Last week, on July 31st, Korea Telecom (KT), South Korea’s largest telecommunications company, announced plans to launch a suite of smart building services in cooperation with its subsidiary, KT Estate. The new ICT-based integrated offering consists of two services — Smart Building Sensing and Smart Building Energy Management Systems (BEMS) — presenting a smart building solution that will leverage KT’s infrastructure and brand recognition to become a leading solution for the South Korean Smart Buildings market.
"Smart Building Sensing monitors boilers, water tanks, motors, and other operational facilities, alerting the building manager in real-time to breakdowns, glitches and other malfunctions. The company's IoT control center assists through around-the-clock, remote monitoring,” said Moon Sunguk, head of KT's Enterprise New Business Development Unit. "Smart Building BEMS is a building energy management system jointly developed by KT and KT Estate, which specializes in property development and management. It is a real-time energy management and operational consulting service for building owners and constructors.”

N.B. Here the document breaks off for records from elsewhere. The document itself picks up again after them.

Relaxed structures: TaVWSi6

Films of TaVWSi6 with (010) faces were cut to different thicknesses. Each has the bulk's composition, and bare surfaces. Indices refer to the conventional cell of the ordered crystal (Fmm2). The in-plane lattice was held at the bulk's, and all atoms relaxed.

The (010) surface of TaVWSi6 (Fmm2), 4.0 Å film, relaxed in r2SCAN:
9
Lattice="7.1616 -0.0007 0 -1.44 4.3079 0 0 0 15.6404" pbc="T T F"
Si 4.425 1.479 6.597
Si 1.395 2.861 6.605
Si 5.631 4.277 6.618
Ta 2.147 0.718 7.82
V -0.714 2.156 7.82
W 3.553 3.582 7.82
Si 4.425 1.479 9.043
Si 1.395 2.861 9.035
Si 5.631 4.277 9.022

The (010) surface of TaVWSi6 (Fmm2), 4.0 Å film, relaxed in PBEsol:
9
Lattice="7.1398 0 0 -1.4352 4.2936 0 0 0 15.6404" pbc="T T F"
Si 4.4 1.471 6.591
Si 1.389 2.851 6.599
Si 5.626 4.267 6.615
Ta 2.144 0.717 7.82
V -0.714 2.148 7.82
W 3.544 3.571 7.82
Si 4.4 1.471 9.05
Si 1.389 2.851 9.041
Si 5.626 4.267 9.025

The (010) surface of TaVWSi6 (Fmm2), 7.9 Å film, relaxed in r2SCAN:
18
Lattice="7.1616 -0.0007 0 -1.44 4.3079 0 0 0 19.5942" pbc="T T F"
Si 4.439 1.484 6.637
Si 1.402 2.863 6.64
Si 5.623 4.274 6.743
Ta 2.154 0.72 7.719
V -0.715 2.156 7.891
W 3.555 3.583 7.905
Si 4.327 1.446 9.148
Si 1.399 2.862 9.169
Si 5.704 4.301 9.186
Si 2.119 0.708 10.426
Si 6.424 2.147 10.409
Si 3.607 3.6 10.446
V 0.005 0.002 11.703
W 4.275 1.429 11.69
Ta 1.434 2.874 11.875
Si 6.343 2.12 12.852
Si 2.122 0.709 12.955
Si 3.719 3.638 12.957

The (010) surface of TaVWSi6 (Fmm2), 7.9 Å film, relaxed in PBEsol:
18
Lattice="7.1398 0 0 -1.4352 4.2936 0 0 0 19.5942" pbc="T T F"
Si 4.424 1.479 6.625
Si 1.397 2.854 6.622
Si 5.608 4.261 6.725
Ta 2.147 0.718 7.721
V -0.712 2.149 7.891
W 3.545 3.572 7.901
Si 4.311 1.441 9.146
Si 1.395 2.853 9.162
Si 5.69 4.289 9.182
Si 2.112 0.706 10.432
Si 6.407 2.142 10.412
Si 3.594 3.588 10.448
V 0.005 0.002 11.703
W 4.263 1.425 11.693
Ta 1.429 2.864 11.874
Si 6.326 2.115 12.869
Si 2.115 0.707 12.972
Si 3.706 3.626 12.97

The (010) surface of TaVWSi6 (Fmm2), 15.8 Å film, relaxed in r2SCAN:
36
Lattice="7.1616 -0.0007 0 -1.44 4.3079 0 0 0 27.5019" pbc="T T F"
Si 4.452 1.488 6.649
Si 1.409 2.866 6.654
Si 5.616 4.272 6.761
Ta 2.159 0.722 7.695
V 6.438 2.152 7.91
W 3.567 3.587 7.928
Si 4.322 1.445 9.166
Si 1.391 2.86 9.153
Si 5.714 4.305 9.212
Si 2.13 0.712 10.45
Si 6.417 2.145 10.482
Si 3.62 3.605 10.487
V 0.005 0.002 11.781
W 4.285 1.432 11.783
Ta 1.421 2.87 11.766
Si 2.118 0.708 13.082
Si 6.425 2.148 13.092
Si 3.61 3.601 13.08
Si 4.33 1.447 14.422
Si 1.398 2.862 14.419
Si 5.705 4.302 14.41
Ta 2.141 0.716 15.736
V -0.715 2.156 15.721
W 3.565 3.586 15.719
Si 4.34 1.451 17.015
Si 5.697 4.299 17.02
Si 1.41 2.866 17.052
Si 2.111 0.706 18.349
Si 6.434 2.151 18.29
Si 3.602 3.599 18.336
W 4.287 1.433 19.574
V 5.718 4.306 19.592
Ta 1.439 2.876 19.807
Si 6.337 2.118 20.741
Si 2.129 0.712 20.848
Si 3.732 3.642 20.853

The (010) surface of TaVWSi6 (Fmm2), 15.8 Å film, relaxed in PBEsol:
36
Lattice="7.1398 0 0 -1.4352 4.2936 0 0 0 27.5019" pbc="T T F"
Si 4.436 1.483 6.629
Si 1.404 2.856 6.635
Si 5.601 4.259 6.736
Ta 2.152 0.719 7.694
V 6.417 2.145 7.904
W 3.558 3.576 7.92
Si 1.388 2.851 9.145
Si 4.305 1.439 9.159
Si 5.702 4.293 9.201
Si 2.123 0.71 10.448
Si 6.398 2.139 10.475
Si 3.608 3.593 10.482
V 0.005 0.002 11.778
W 4.273 1.428 11.781
Ta 1.417 2.86 11.764
Si 2.112 0.706 13.083
Si 6.407 2.142 13.092
Si 3.598 3.589 13.08
Si 4.316 1.443 14.422
Si 1.394 2.853 14.419
Si 5.689 4.289 14.41
Ta 2.134 0.713 15.738
V -0.712 2.149 15.724
W 3.555 3.575 15.721
Si 4.326 1.446 17.02
Si 5.681 4.286 17.027
Si 1.405 2.856 17.054
Si 6.419 2.146 18.301
Si 3.587 3.586 18.343
Si 2.105 0.704 18.357
W 4.275 1.429 19.582
V 5.699 4.292 19.598
Ta 1.434 2.866 19.808
Si 6.319 2.112 20.766
Si 2.122 0.709 20.867
Si 3.718 3.63 20.873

"KT's smart building service ensures safe and convenient building management at low costs, and we will continue to expand our product lines with AI technology to provide an integrated building management solution," Sunguk continued, hinting at a long-term strategy in the smart buildings space.
KT's BEMS model is enabled by cloud storage, reducing running costs compared to systems operating independently in conventional buildings. KT Estate’s 5-year remote energy management service, managed from its integrated control center, will also bring down the cost of building maintenance. While a special consulting service, where experts systematically analyze, measure, and evaluate major energy-consuming facilities to improve energy efficiency and conservation, will round off a comprehensive smart building solution.

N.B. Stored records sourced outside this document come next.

Relaxed structures: Zr3RhGa5

One point defect at a time was put into Zr3RhGa5: Zr vacancy; Ga-on-Zr antisite. The perfect cell has 27 atoms. Its lattice was held, and the atoms relaxed.

A neutral Zr vacancy in Zr3RhGa5 (P31m), 27-atom cell, relaxed in r2SCAN:
26
Lattice="3.3209 5.752 -4.0483 3.3209 -5.752 -4.0483 -6.6418 0 -4.0483" pbc="T T T"
Ga -1.617 0 -10.097
Zr -1.38 -2.394 -8.06
Rh 0.031 0 -8.112
Zr 2.744 0 -8.061
Rh 6.556 0 -8.083
Zr -1.38 2.394 -8.06
Ga -0.007 -3.9 -6.15
Ga -0.007 3.9 -6.15
Ga -2.522 -4.325 -6.119
Ga 3.323 -1.935 -6.086
Ga 0.812 -1.426 -6.077
Ga -1.615 0 -6.058
Ga 0.812 1.426 -6.077
Ga 3.323 1.935 -6.086
Ga -2.522 4.325 -6.119
Ga -3.347 -1.857 -5.984
Ga -3.347 1.857 -5.984
Zr 1.955 -3.376 -4.056
Zr -1.344 -2.361 -4.075
Zr 2.769 0 -4.089
Zr -1.344 2.361 -4.075
Zr 1.955 3.376 -4.056
Rh 0.051 0 -4.046
Ga -1.622 0 -2.07
Ga 0.812 -1.392 -1.967
Ga 0.812 1.392 -1.967

A neutral Zr vacancy in Zr3RhGa5 (P31m), 27-atom cell, relaxed in PBEsol:
26
Lattice="3.3041 5.7228 -4.0091 3.3041 -5.7228 -4.0091 -6.6082 0 -4.0091" pbc="T T T"
Ga -1.614 0 -10.003
Zr -1.38 -2.37 -7.978
Rh 0.028 0 -8.032
Zr 2.731 0 -7.987
Rh 6.541 0 -8.004
Zr -1.38 2.37 -7.978
Ga -2.514 -4.295 -6.054
Ga -0.008 -3.89 -6.102
Ga -0.008 3.89 -6.102
Ga -2.514 4.295 -6.054
Ga 3.307 -1.922 -6.025
Ga 0.809 -1.426 -6.021
Ga -1.608 0 -5.996
Ga 0.809 1.426 -6.021
Ga 3.307 1.922 -6.025
Ga -3.334 -1.842 -5.915
Ga -3.334 1.842 -5.915
Zr 1.944 -3.358 -4.018
Zr -1.328 -2.358 -4.038
Rh 0.056 0 -4.01
Zr 2.755 0 -4.044
Zr -1.328 2.358 -4.038
Zr 1.944 3.358 -4.018
Ga 0.805 -1.392 -1.952
Ga -1.609 0 -2.049
Ga 0.805 1.392 -1.952

A neutral Ga-on-Zr antisite in Zr3RhGa5 (P31m), 27-atom cell, relaxed in r2SCAN:
27
Lattice="3.3209 5.752 -4.0483 3.3209 -5.752 -4.0483 -6.6418 0 -4.0483" pbc="T T T"
Ga -1.585 0 -10.16
Ga 0.766 -1.463 -10.079
Ga 0.766 1.463 -10.079
Zr -1.359 -2.485 -8.08
Rh -0.026 0 -8.116
Zr -1.359 2.485 -8.08
Zr 2.684 0 -7.995
Ga -3.333 -1.853 -6.101
Ga 3.325 -1.945 -6.104
Ga 0.804 -1.423 -6.074
Ga -1.605 0 -6.121
Ga 0.804 1.423 -6.074
Ga -3.333 1.853 -6.101
Ga 3.325 1.945 -6.104
Ga -0.011 -3.873 -6.01
Ga -0.011 3.873 -6.01
Zr 2.78 0 -4.167
Zr 1.976 -3.386 -4.051
Zr -1.428 -2.304 -4.05
Rh 0.023 0 -4.054
Zr -1.428 2.304 -4.05
Zr 1.976 3.386 -4.051
Rh -6.463 0 -4.035
Ga -3.92 0 -4.034
Ga 0.79 -1.416 -2.064
Ga 0.79 1.416 -2.064
Ga -1.59 0 -1.952

A neutral Ga-on-Zr antisite in Zr3RhGa5 (P31m), 27-atom cell, relaxed in PBEsol:
27
Lattice="3.3041 5.7228 -4.0091 3.3041 -5.7228 -4.0091 -6.6082 0 -4.0091" pbc="T T T"
Ga -1.584 0 -10.069
Ga 0.766 -1.457 -9.979
Ga 0.766 1.457 -9.979
Zr -1.357 -2.463 -8.001
Rh -0.03 0 -8.037
Zr -1.357 2.463 -8.001
Zr 2.672 0 -7.924
Ga -1.603 0 -6.056
Ga -0.011 -3.855 -5.953
Ga 3.308 -1.934 -6.044
Ga -3.319 -1.846 -6.042
Ga 0.8 -1.42 -6.016
Ga 0.8 1.42 -6.016
Ga -3.319 1.846 -6.042
Ga 3.308 1.934 -6.044
Ga -0.011 3.855 -5.953
Zr 2.767 0 -4.121
Zr 1.964 -3.369 -4.013
Zr -1.421 -2.301 -4.012
Rh -6.427 0 -3.995
Ga -3.884 0 -3.991
Rh 0.021 0 -4.016
Zr -1.421 2.301 -4.012
Zr 1.964 3.369 -4.013
Ga 0.791 -1.413 -2.046
Ga 0.791 1.413 -2.046
Ga -1.58 0 -1.929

Regulation has also become a major driver for smart building adoption in South Korea. Currently, public buildings with a floor space of 10,000 square meters or more are required to set up a BEMS. Proof that the BEMS meets regulations must be shown before the building is used. The regulation is scheduled to be extended in 2025 to private buildings with a floor space of 1,000 square meters or more and public buildings with a floor space of 500 square meters or more — a huge boost for the South Korean smart buildings industry over the next decade.

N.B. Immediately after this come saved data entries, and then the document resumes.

Relaxed structures from a DFT study of gaseous WO2; name: tungsten dioxide

They can include metastable forms and fragments. An ion may have rearranged or come apart. Learned potentials proposed many of the starting structures.

The cation of WO2 (2 O and 1 W atoms, charge +1, doublet), relaxed in ωB97X-D3(BJ):
3
pbc="F F F"
W -0.174 -0.576 0.327
O 1.29 0.203 0.327
O -1.116 0.373 -0.654

The anion of WO2 (2 O and 1 W atoms, charge -1, doublet), relaxed in ωB97X-D3(BJ):
3
pbc="F F F"
W 0.235 0.427 -0.348
O -1.121 -0.51 -0.868
O 0.886 0.083 1.215
Relaxed crystal structures

Pd3Pb (Pm-3m), relaxed in r2SCAN:
{"group": "Pm-3m", "cell": {"a": 4.071}, "sites": [["Pb", "1a", 0, 0, 0], ["Pd", "3c", 0, 0.5, 0.5]]}

CaPd3 (Pm-3m), relaxed in r2SCAN:
{"group": "Pm-3m", "cell": {"a": 4.087}, "sites": [["Ca", "1a", 0, 0, 0], ["Pd", "3c", 0, 0.5, 0.5]]}

MgPd3 (Pm-3m), relaxed in r2SCAN:
{"group": "Pm-3m", "cell": {"a": 3.931}, "sites": [["Mg", "1a", 0, 0, 0], ["Pd", "3c", 0, 0.5, 0.5]]}

Pt3Sn (Pm-3m), relaxed in LDA:
{"group": "Pm-3m", "cell": {"a": 3.98}, "sites": [["Sn", "1a", 0, 0, 0], ["Pt", "3c", 0, 0.5, 0.5]]}

Ni3Si (Pm-3m), relaxed in r2SCAN:
{"group": "Pm-3m", "cell": {"a": 3.464}, "sites": [["Si", "1a", 0, 0, 0], ["Ni", "3c", 0, 0.5, 0.5]]}

TaRh3 (Pm-3m), relaxed in LDA:
{"group": "Pm-3m", "cell": {"a": 3.82}, "sites": [["Ta", "1a", 0, 0, 0], ["Rh", "3c", 0, 0.5, 0.5]]}

ZrAl3 (Pm-3m), relaxed in LDA:
{"group": "Pm-3m", "cell": {"a": 4.039}, "sites": [["Zr", "1a", 0, 0, 0], ["Al", "3c", 0, 0.5, 0.5]]}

When it comes to ICT, things often happen first in South Korea. In 2019, the Asia-Pacific nation launched the world’s first 5G network, ushering in a new age of connectivity. 5G promises to disrupt the current in-building communications landscape by enabling buildings to utilize wide-area urban networks for their internal connectivity. A disruption that puts major telecom companies in the driving seat for a smart buildings market that is hungry for easier, faster, and more mobile data transfer capabilities. This new service from KT could be a sign of things to come around the world.
Major telecom companies in the West are no strangers to smart buildings but, so far, they have approached the space from a smart city perspective and through partnerships rather than direct involvement.
In 2018, AT&T teamed up with the Synchronoss, using the firm’s Digital Smart Building platform to power its new BEMS offering in the US. In 2019, Verizon launched its low-cost, low-power NB-IoT network for the IoT but not the platform itself. While in the UK, British Telecom (BT) has begun trailing 5G for connectivity in industrial buildings and complexes.
KT’s smart building offering feels different, however, and a South Korean market that sits ahead of the curve for ICT development, seems to present the perfect conditions for major telecom companies to make their move. “Big Telecom” around the world will be keeping a close eye on developments in South Korea and, as 5G rolls out across the world, it will be interesting to see how this story plays out in other markets. Just as OT and IT are finding a balance, Telecom could arise to rock the smart buildings boat.